Of Resistance and Activism

Asangba Tzüdir

During the protests against holding ULB elections earlier this year, leaving aside the rationale of the protest, participation from the masses, whether forced or willing, was intense, and precious lives were lost. Conversely, the current situation of corruption, crumbling infrastructure and rolling blackout have hijacked normal life and reduced it to a bare minimum, yet, it seems not to have irked the public. If not for the patience, complacence and silence of the masses, the streets would have erupted in violence and those responsible at the top would be running helter-skelter for life, which would have been the case anywhere. Remarkably, the present situation has not generated any protest.


The silence of the masses in the current situation may be because the crumbling infrastructure and now the severe electricity crisis has got nothing to do ‘traditional cultural rights,’ or the level of life denied is still very much within tolerable limits. With the onset of the festive season, the masses are swallowed by the hornbill festival fever and various other ‘entertainment’ programmes, but this should have been the golden time to protest and show resentment to the government for making peoples life miserable.


As the year comes to a close, a reflection of the series of events warrants it as a ‘year of discontentment’ testified by the number of protests. But looking at the response of the people and the ‘reasons’ and the nature of protests, it is yet to touch the level of real activism. On the other side of protests, quite a number of RTIs have also been filed in the pursuit of fighting corruption, but because the level of ‘protest’ does not reach the level of activism, it is not bearing the desired results. Else, RTI is a very disturbing tool especially for those who have misused power. As someone aptly put it, “RTI is a tool for the little people to disturb big people.” More RTIs should be filed starting from the petty issues in order to irritate those responsible for creating such a mess and disturb them restlessly through RTI’s that go to the extent of “FILE INSPECTION” to unshackle the skeletons in the closet.
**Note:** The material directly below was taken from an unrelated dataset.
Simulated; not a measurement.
{"material": "amorphous SiO₂/largely crystalline HfO₂ with an oxide layer of 50% Sm and 50% Ti", "family": "dipole layers between amorphous silica and largely crystalline hafnia", "design": {"dopant": "Ti", "codopant": "Sm", "share": 50}, "added_cations_1e14_per_cm2": {"Sm": 3.63, "Ti": 3.63}, "method": "Learned potentials made this structure. NEP89 quenched the two films, and PET-MAD relaxed them, and then, with every mass set to 25 u, melted the middle of the stack at 5000 K, held it at 3200 K for 4.5 ps, cooled it to 1400 K in 9 ps and then to 100 K, and relaxed it. r²SCAN in our DFT code at 500 eV (PAW, Γ point, dipole correction) then relaxed it for up to 12 steps, towards 0.12 eV/Å. Atoms tagged 0 stayed where the potentials put them, and those tagged 2 moved as one body. The undoped stacks' and crystalline oxides' values were calculated beforehand in our DFT code, with the same PAW files. A threshold shift is the vacuum step of a blank, which is the same stack with a layer of HfO₂, less this stack's. The learned potential is poor for open 4f shells, so it melted Y in place of Sm, and only the DFT relaxation tells the two apart. There Sm is trivalent, with its 4f electrons held in the core, so their levels are left out of the gap.", "check_against_measurements": "This method missed its check: for six elements, differences between mean shifts were 0.32 V off, where 0.25 was allowed and predicting no change gives 0.44. That supports a large change's direction, and not its size. The other quantities are unchecked. No measured shift was compared for Sm. Measured with Ti alone, in other stacks: about +0.25 V for 1 nm of its oxide (Maeng et al., Applied Physics Letters 96, 082905, 2010).", "limits": "There is no silicon channel, gate metal or fixed charge, and the layer was put at the interface by hand. The potentials have no explicit long-range electrostatics. PET-MAD's energies favour large dipoles more than r²SCAN's do, so it probably exaggerates differences between layers. The slab's free faces can set its gap. The melt's height is fixed by an assumed volume for each oxide, which the added thickness mostly repeats.", "note": "This is one small glass. Its step scatters from glass to glass by 0.6 to 1.2 V, depending on the layer, so only the mean of many is a prediction. A state's shares are as our DFT code divides it among the atoms, and another division would give other shares.", "caution": "Some of these results are doubtful; see the notes after them.", "zero_of_the_shifts": "The blank only adds HfO₂ to HfO₂, which should shift nothing, yet its vacuum step lies 0.26 ± 0.05 V from that of the stack with no layer, for an unknown cause. So the zero of these shifts is unsure by about that much, and those from the blank were mostly more negative than the measured ones. This layer's mean shift is negative from the blank and positive from the stack with no layer, so the calculation doesn't show which way it moves a threshold.", "threshold_shift_of_all_cells_V": {"mean": -0.202, "standard_error": 0.065, "cells": 126, "mean_from_the_stack_with_no_layer": 0.062}, "r2SCAN": {"vacuum_step_hafnia_less_silica_eV": -1.188, "slab_gap_eV": 3.427, "highest_filled_state_shares": {"O": 0.94, "Si": 0.0, "Hf": 0.02, "Ti": 0.01, "Sm": 0.02}, "lowest_empty_state_shares": {"O": 0.21, "Si": 0.01, "Hf": 0.01, "Ti": 0.75, "Sm": 0.01}, "threshold_shift_V": -0.43, "largest_force_left_eV_per_angstrom": 0.067, "dopants": {"Sm": {"effective_coordination_number": 4.78, "oxygen_bond_angstrom": 2.291, "share_of_its_oxygens_on_Si": 0.24, "share_of_its_oxygens_on_Hf": 0.59}, "Ti": {"effective_coordination_number": 4.32, "oxygen_bond_angstrom": 1.869, "share_of_its_oxygens_on_Si": 0.22, "share_of_its_oxygens_on_Hf": 0.61}}, "Si_O_Si_bridges": 45, "oxygens_on_one_Si": 6, "O_O_bonds": 0}, "structure_from_the_learned_potentials": {"cell_angstrom": [10.5, 10.5, 29.0], "elements": "O O O O Si O Si O O O O O Si O O Si Si Si O Si Si O O O Si O Si O O Si O O O Si O O O O O Si Si O O Si O O O O O Si Si O O O O O O Si Si O Si O O O Si Si O O Si O O Si O O Hf Hf O O O O O O O O O Hf Hf O Hf O Hf Hf Hf Hf O O Hf O Hf O O O O O O O O Hf Hf O Hf Hf Hf O O O Hf O O O O O O Hf O Hf O O O O O O Hf Hf O O O Hf O O O O Hf Hf O Ti Sm Sm Ti Sm O O O O Ti O O O O O O O O Ti Sm O", "tags": "1011000011011110101110010000111011011111000100010111010000001110010100101121121211222112121112222122121112122222112222212112111112122121111222121111111111111111111111", "positions_angstrom": [[4.03, 8.434, 9.767], [8.443, 6.073, 7.686], [8.597, 6.147, 12.278], [4.902, 10.412, 11.422], [9.724, 2.888, 8.168], [2.887, 0.908, 7.872], [4.263, 3.494, 6.84], [10.034, 6.24, 5.676], [0.832, 9.282, 9.978], [1.54, 2.279, 12.577], [4.219, 4.968, 6.173], [0.823, 10.261, 12.606], [3.685, 1.733, 9.007], [7.682, 5.118, 10.0], [0.526, 5.316, 11.891], [7.697, 0.242, 5.697], [2.851, 2.568, 11.663], [8.454, 5.959, 6.053], [7.028, 1.466, 11.158], [2.075, 5.424, 11.418], [7.648, 5.001, 11.623], [3.634, 6.554, 8.035], [2.22, 6.694, 5.87], [9.544, 1.364, 11.995], [1.938, 1.7, 6.786], [7.77, 4.581, 5.463], [6.352, 8.117, 5.957], [4.83, 7.526, 5.813], [9.75, 6.649, 10.002], [5.982, 0.484, 10.376], [8.233, 3.494, 11.898], [3.028, 2.708, 6.084], [8.919, 8.83, 8.824], [8.976, 5.567, 9.095], [8.655, 2.882, 6.98], [9.071, 2.124, 9.5], [4.588, 5.983, 10.576], [6.253, 4.977, 12.423], [2.841, 1.57, 10.366], [8.536, 2.125, 11.03], [7.491, 9.409, 8.34], [9.236, 10.458, 5.254], [0.541, 7.594, 7.771], [1.159, 9.089, 11.569], [6.641, 9.567, 5.225], [3.904, 3.24, 8.432], [10.012, 4.357, 8.802], [6.805, 9.779, 9.735], [6.643, 8.289, 7.54], [3.646, 6.848, 9.597], [10.021, 6.544, 11.603], [2.731, 8.861, 11.918], [7.672, 0.173, 7.331], [5.593, 9.324, 15.75], [0.144, 10.117, 7.539], [0.609, 8.67, 5.37], [5.844, 3.1, 6.669], [0.024, 8.908, 8.619], [0.727, 7.261, 6.171], [7.322, 1.73, 5.145], [0.364, 1.252, 12.956], [2.569, 3.991, 10.951], [2.148, 6.512, 10.202], [1.306, 0.767, 5.614], [0.179, 10.134, 5.908], [4.23, 8.947, 11.301], [0.671, 2.4, 7.586], [0.179, 7.91, 12.081], [3.73, 6.478, 6.437], [7.495, 7.1, 5.411], [5.21, 1.225, 9.191], [7.357, 3.101, 6.052], [5.455, 5.42, 20.132], [2.28, 1.83, 19.987], [7.464, 7.104, 23.427], [1.297, 3.564, 19.709], [0.207, 7.063, 14.708], [8.612, 1.854, 23.855], [7.765, 3.915, 18.655], [8.938, 3.606, 22.042], [7.462, 6.842, 15.363], [5.252, 7.775, 17.961], [3.362, 5.351, 23.852], [0.964, 3.602, 21.849], [0.925, 8.854, 23.807], [0.967, 0.194, 19.701], [8.841, 1.979, 18.555], [8.613, 8.852, 23.855], [6.087, 3.518, 19.685], [6.213, 3.606, 21.842], [3.97, 3.917, 16.301], [3.604, 1.636, 18.392], [1.279, 6.9, 19.794], [7.464, 3.604, 23.428], [3.368, 8.858, 23.851], [6.172, 8.856, 23.796], [4.804, 8.856, 22.321], [7.579, 9.046, 19.688], [10.056, 8.855, 22.332], [3.367, 1.855, 23.851], [10.494, 8.839, 20.16], [3.683, 3.604, 22.034], [4.866, 10.467, 18.15], [2.312, 5.238, 19.632], [2.641, 8.182, 19.318], [3.688, 7.105, 22.042], [10.347, 3.552, 18.315], [4.803, 1.856, 22.321], [7.467, 0.103, 23.428], [0.923, 1.856, 23.809], [10.055, 1.856, 22.334], [2.217, 3.603, 23.432], [6.274, 0.094, 19.657], [4.257, 1.6, 16.305], [8.936, 7.108, 22.036], [6.167, 5.355, 23.799], [2.217, 7.104, 23.432], [6.214, 7.103, 21.84], [0.966, 7.107, 21.848], [2.311, 10.485, 18.202], [3.687, 0.107, 22.035], [9.617, 5.241, 16.436], [9.088, 8.728, 16.491], [2.222, 0.104, 23.433], [2.245, 2.999, 17.625], [6.171, 7.301, 19.664], [5.304, 3.808, 14.926], [10.246, 1.844, 20.18], [4.906, 1.77, 20.147], [0.919, 5.359, 23.8], [7.4, 1.782, 19.951], [8.61, 5.357, 23.851], [4.801, 5.354, 22.323], [5.601, 7.294, 15.915], [6.171, 1.857, 23.795], [5.086, 8.923, 20.285], [10.229, 5.318, 20.211], [9.205, 5.31, 18.412], [10.485, 7.06, 18.213], [8.94, 0.104, 22.042], [0.966, 0.104, 21.852], [6.215, 0.104, 21.842], [9.164, 8.656, 18.519], [10.051, 5.358, 22.327], [2.931, 5.94, 12.706], [9.288, 6.968, 15.703], [0.496, 3.325, 16.141], [2.459, 6.58, 14.954], [5.755, 0.509, 16.296], [8.795, 0.391, 15.67], [4.229, 2.504, 12.436], [9.14, 2.211, 16.593], [7.886, 6.83, 18.611], [9.892, 0.116, 18.34], [4.834, 6.277, 12.466], [4.282, 5.823, 16.53], [3.007, 8.228, 16.428], [10.473, 1.444, 14.505], [4.864, 3.351, 18.142], [6.86, 1.107, 14.864], [2.201, 4.462, 15.347], [7.275, 0.586, 17.601], [5.268, 7.989, 12.069], [3.572, 8.884, 17.934], [6.065, 2.71, 13.416], [4.614, 6.874, 14.228]]}, "structure_after_r2SCAN": {"cell_angstrom": [10.5, 10.5, 29.0], "elements": "O O O O Si O Si O O O O O Si O O Si Si Si O Si Si O O O Si O Si O O Si O O O Si O O O O O Si Si O O Si O O O O O Si Si O O O O O O Si Si O Si O O O Si Si O O Si O O Si O O Hf Hf O O O O O O O O O Hf Hf O Hf O Hf Hf Hf Hf O O Hf O Hf O O O O O O O O Hf Hf O Hf Hf Hf O O O Hf O O O O O O Hf O Hf O O O O O O Hf Hf O O O Hf O O O O Hf Hf O Ti Sm Sm Ti Sm O O O O Ti O O O O O O O O Ti Sm O", "tags": "1011000011011110101110010000111011011111000100010111010000001110010100101121121211222112121112222122121112122222112222212112111112122121111222121111111111111111111111", "positions_angstrom": [[4.08, 8.411, 9.789], [8.443, 6.073, 7.686], [8.613, 6.088, 12.286], [4.93, 10.38, 11.444], [9.724, 2.888, 8.168], [2.887, 0.908, 7.872], [4.263, 3.494, 6.84], [10.034, 6.24, 5.676], [0.835, 9.246, 9.98], [1.435, 2.257, 12.519], [4.219, 4.968, 6.173], [0.846, 10.211, 12.581], [3.681, 1.733, 9.012], [7.679, 5.102, 9.999], [0.556, 5.278, 11.877], [7.697, 0.242, 5.697], [2.81, 2.529, 11.693], [8.454, 5.959, 6.053], [7.016, 1.47, 11.11], [2.105, 5.39, 11.407], [7.672, 4.939, 11.62], [3.634, 6.554, 8.035], [2.22, 6.694, 5.87], [9.488, 1.232, 11.957], [1.938, 1.7, 6.786], [7.77, 4.581, 5.463], [6.352, 8.117, 5.957], [4.83, 7.526, 5.813], [9.754, 6.634, 10.016], [5.973, 0.462, 10.365], [8.333, 3.459, 11.854], [3.028, 2.708, 6.084], [8.92, 8.829, 8.824], [8.971, 5.563, 9.1], [8.655, 2.882, 6.98], [9.088, 2.089, 9.475], [4.644, 5.963, 10.562], [6.279, 4.872, 12.417], [2.868, 1.545, 10.384], [8.542, 2.079, 10.999], [7.491, 9.409, 8.34], [9.236, 10.458, 5.254], [0.541, 7.594, 7.771], [1.174, 9.029, 11.564], [6.641, 9.567, 5.225], [3.904, 3.24, 8.432], [10.012, 4.357, 8.802], [6.802, 9.757, 9.737], [6.643, 8.289, 7.54], [3.687, 6.829, 9.6], [10.033, 6.496, 11.615], [2.743, 8.818, 11.906], [7.672, 0.173, 7.331], [5.798, 8.989, 15.84], [0.144, 10.117, 7.539], [0.609, 8.67, 5.37], [5.844, 3.1, 6.669], [0.024, 8.908, 8.619], [0.727, 7.261, 6.171], [7.322, 1.73, 5.145], [0.314, 1.176, 12.913], [2.599, 3.952, 10.953], [2.191, 6.484, 10.204], [1.306, 0.767, 5.614], [0.179, 10.134, 5.908], [4.252, 8.909, 11.331], [0.671, 2.4, 7.586], [0.2, 7.858, 12.107], [3.73, 6.478, 6.437], [7.495, 7.1, 5.411], [5.196, 1.196, 9.182], [7.357, 3.101, 6.052], [5.532, 5.045, 20.254], [2.32, 1.473, 20.1], [7.53, 6.725, 23.547], [1.326, 3.194, 19.822], [0.166, 6.732, 14.751], [8.678, 1.476, 23.975], [7.808, 3.531, 18.76], [9.004, 3.227, 22.162], [7.492, 6.466, 15.436], [5.343, 7.418, 18.057], [3.427, 4.972, 23.973], [1.03, 3.223, 21.969], [0.991, 8.475, 23.928], [1.01, -0.173, 19.827], [8.888, 1.595, 18.666], [8.679, 8.474, 23.975], [6.141, 3.144, 19.804], [6.278, 3.228, 21.963], [4.021, 3.626, 16.439], [3.641, 1.294, 18.504], [1.328, 6.513, 19.92], [7.53, 3.225, 23.549], [3.433, 8.479, 23.972], [6.237, 8.477, 23.916], [4.869, 8.478, 22.442], [7.62, 8.682, 19.789], [10.121, 8.476, 22.453], [3.432, 1.476, 23.971], [10.56, 8.455, 20.286], [3.749, 3.225, 22.154], [4.913, 10.122, 18.244], [2.356, 4.855, 19.756], [2.694, 7.756, 19.39], [3.754, 6.726, 22.162], [10.378, 3.169, 18.415], [4.869, 1.477, 22.442], [7.533, -0.276, 23.548], [0.988, 1.477, 23.93], [10.121, 1.476, 22.454], [2.283, 3.224, 23.552], [6.316, -0.272, 19.767], [4.309, 1.284, 16.413], [9.002, 6.729, 22.157], [6.233, 4.976, 23.919], [2.283, 6.725, 23.553], [6.28, 6.724, 21.961], [1.032, 6.728, 21.968], [2.374, 10.113, 18.36], [3.753, -0.272, 22.155], [9.642, 4.894, 16.55], [9.125, 8.331, 16.638], [2.287, -0.275, 23.554], [2.301, 2.671, 17.733], [6.222, 6.931, 19.777], [5.456, 3.581, 15.155], [10.292, 1.474, 20.3], [4.953, 1.397, 20.256], [0.985, 4.98, 23.92], [7.453, 1.398, 20.07], [8.675, 4.978, 23.972], [4.866, 4.975, 22.444], [5.658, 6.983, 16.009], [6.237, 1.478, 23.916], [5.123, 8.554, 20.386], [10.277, 4.928, 20.329], [9.25, 4.92, 18.534], [10.538, 6.666, 18.344], [9.006, -0.275, 22.163], [1.031, -0.276, 21.973], [6.28, -0.275, 21.962], [9.224, 8.264, 18.66], [10.117, 4.979, 22.448], [2.976, 5.885, 12.694], [9.296, 6.605, 15.811], [0.532, 3.003, 16.159], [2.509, 6.304, 15.027], [5.809, 0.194, 16.4], [8.819, -0.018, 15.668], [4.124, 2.445, 12.57], [9.195, 1.78, 16.705], [7.944, 6.441, 18.758], [9.943, -0.276, 18.477], [4.876, 6.202, 12.472], [4.252, 5.556, 16.596], [3.155, 8.01, 16.503], [10.413, 1.305, 14.46], [4.899, 3.023, 18.278], [6.854, 0.838, 14.958], [2.329, 4.114, 15.368], [7.296, 0.262, 17.703], [5.25, 7.952, 12.148], [3.66, 8.542, 18.078], [6.079, 2.518, 13.503], [4.732, 6.62, 14.271]]}, "notes_on_the_results": {"known_limit": "Where our DFT code holds a lanthanide's 4f shell in the core, it uses pslibrary's PAW files with an added f projector. That projector was set by agreement with VASP, so a repeat in VASP isn't wholly independent. "}, "run_times": ["melt and quench of 2 cells with the learned potential PET-MAD, 64 runs (166 atoms): 2,433 to 7,972 s each on 4 vCPUs (AMD EPYC, Intel Xeon).", "r²SCAN relaxation in our DFT code, 128 runs (166 atoms): 126 to 1,040 s each on 16 vCPUs (AMD EPYC, Intel Xeon).", "HSE06 single point in our DFT code, 4 runs (166 atoms): 474 to 921 s each on 16 vCPUs (AMD EPYC)."]}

The response to the current situation has been silence rather than activism. And so long as the public remains silent, the government will happily take advantage of the callous attitude of the people. Often helplessness is taken as an excuse and thereby meekly surrenders to the disturbing realities that take away normal life. Moralising does not help push resistance and activism. Rather than moralising our helplessness, we need to assert our rights. The present conditions call for creating narratives that can translate discontentment and protests into a new language of resistance and activism.


In this strain, an urgent need is a unified voice of the people that expresses the language of pain and suffering and of denial of a normal life. This will in turn provide the desired impetus to translate into resistance and activism.


The role of the public as change agents and as resisting forces must come alive to the disturbing realities. The present situation calls the masses to come out of this dead trap of silence and complacency.